According to the VDF FPGA competition page below, which FPGA platform must the modular squaring circuit target?

[PASSAGE PROVIDED]:
══════════════════════════════

VDF FPGA Competition Baseline Model

This repository contains the modular squaring multiplier baseline design for the VDF (Verifiable Delay Function) low latency multiplier FPGA competition. For more information about the research behind VDFs see https://vdfresearch.org/.

The goal of the competition is to create the fastest (lowest latency) 1024 bit modular squaring circuit possible targeting the AWS F1 FPGA platform. Up to $100k in prizes is available across two rounds of the competition. For additional detail see FPGA Contest on the VDF Alliance page.

Official competition rules can be found in FPGA_Competition_Official_Rules_and_Disclosures.pdf.

For a step by step walkthrough of how to get started, with screenshots, see Getting Started.

Function

The function to optimize is repeated modular squaring over integers. A random input x will be committed at the start of the competition and disclosed at the end of the competition.

h = x^(2^t) mod N

x, N are 1024 bits

t = 2^30

x = random

Here is a sample implementation in Python:

#!/usr/bin/python3

from Crypto.PublicKey import RSA
from random import getrandbits

# Competition is for 1024 bits
NUM_BITS       = 1024

NUM_ITERATIONS = 1000

# Rather than being random each time, we will provide randomly generated values
x = getrandbits(NUM_BITS)
N = RSA.generate(NUM_BITS).n

# t should be small for testing purposes.  
# For the final FPGA runs, t will be around 1 billion
t = NUM_ITERATIONS

# Iterative modular squaring t times
# This is the function that needs to be optimized on FPGA
for _ in range(t):
   x = (x * x) % N

# Final result is a 1024b value
h = x
print(h)

══════════════════════════════

[PROVIDED INFORMATION]:
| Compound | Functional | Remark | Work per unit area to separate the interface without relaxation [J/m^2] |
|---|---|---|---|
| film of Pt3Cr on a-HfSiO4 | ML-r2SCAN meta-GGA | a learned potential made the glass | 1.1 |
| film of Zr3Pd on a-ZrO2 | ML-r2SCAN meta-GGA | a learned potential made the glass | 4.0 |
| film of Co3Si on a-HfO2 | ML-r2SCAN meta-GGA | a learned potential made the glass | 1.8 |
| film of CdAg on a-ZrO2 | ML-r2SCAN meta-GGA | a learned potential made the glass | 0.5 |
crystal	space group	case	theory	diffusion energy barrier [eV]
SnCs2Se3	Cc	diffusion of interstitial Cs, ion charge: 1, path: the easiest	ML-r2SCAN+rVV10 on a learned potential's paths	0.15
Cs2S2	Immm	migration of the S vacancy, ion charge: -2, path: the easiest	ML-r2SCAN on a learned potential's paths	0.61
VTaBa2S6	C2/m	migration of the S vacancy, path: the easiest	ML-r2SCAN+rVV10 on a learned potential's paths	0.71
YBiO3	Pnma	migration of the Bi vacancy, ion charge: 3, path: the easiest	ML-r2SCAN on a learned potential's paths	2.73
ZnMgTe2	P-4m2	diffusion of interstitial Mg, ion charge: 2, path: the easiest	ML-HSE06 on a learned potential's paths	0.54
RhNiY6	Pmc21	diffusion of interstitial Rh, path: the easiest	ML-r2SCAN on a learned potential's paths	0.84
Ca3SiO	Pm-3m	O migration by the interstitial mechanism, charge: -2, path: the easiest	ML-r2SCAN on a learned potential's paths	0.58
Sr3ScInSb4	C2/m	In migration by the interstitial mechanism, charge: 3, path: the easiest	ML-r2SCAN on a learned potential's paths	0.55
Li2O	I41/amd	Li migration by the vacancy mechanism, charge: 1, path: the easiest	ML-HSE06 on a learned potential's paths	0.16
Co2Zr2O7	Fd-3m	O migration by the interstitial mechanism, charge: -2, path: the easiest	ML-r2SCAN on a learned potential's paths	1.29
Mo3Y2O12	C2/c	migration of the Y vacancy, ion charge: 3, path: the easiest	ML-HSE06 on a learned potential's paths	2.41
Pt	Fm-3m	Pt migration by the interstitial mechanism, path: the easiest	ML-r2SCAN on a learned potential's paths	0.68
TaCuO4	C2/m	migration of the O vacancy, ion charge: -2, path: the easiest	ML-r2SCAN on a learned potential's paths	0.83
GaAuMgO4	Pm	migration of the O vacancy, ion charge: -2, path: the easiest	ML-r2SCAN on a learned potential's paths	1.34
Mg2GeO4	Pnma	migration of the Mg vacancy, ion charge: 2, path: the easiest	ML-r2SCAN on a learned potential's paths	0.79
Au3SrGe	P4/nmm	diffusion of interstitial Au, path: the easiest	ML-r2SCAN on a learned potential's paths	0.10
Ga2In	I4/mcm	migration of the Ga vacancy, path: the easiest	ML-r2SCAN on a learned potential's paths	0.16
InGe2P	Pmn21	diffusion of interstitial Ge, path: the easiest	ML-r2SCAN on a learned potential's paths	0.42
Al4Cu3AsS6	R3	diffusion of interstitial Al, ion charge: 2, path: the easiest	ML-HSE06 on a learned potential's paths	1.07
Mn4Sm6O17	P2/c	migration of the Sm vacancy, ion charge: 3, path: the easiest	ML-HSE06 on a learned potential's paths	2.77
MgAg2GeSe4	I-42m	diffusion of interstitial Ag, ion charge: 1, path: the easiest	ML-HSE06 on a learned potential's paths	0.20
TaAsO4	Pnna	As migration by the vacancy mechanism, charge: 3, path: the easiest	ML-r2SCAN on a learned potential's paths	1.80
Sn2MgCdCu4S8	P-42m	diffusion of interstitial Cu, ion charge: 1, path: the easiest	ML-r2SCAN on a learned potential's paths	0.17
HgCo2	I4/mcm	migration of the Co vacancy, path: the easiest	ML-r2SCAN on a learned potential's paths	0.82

══════════════════════════════

[REPLY]: The AWS F1 FPGA platform.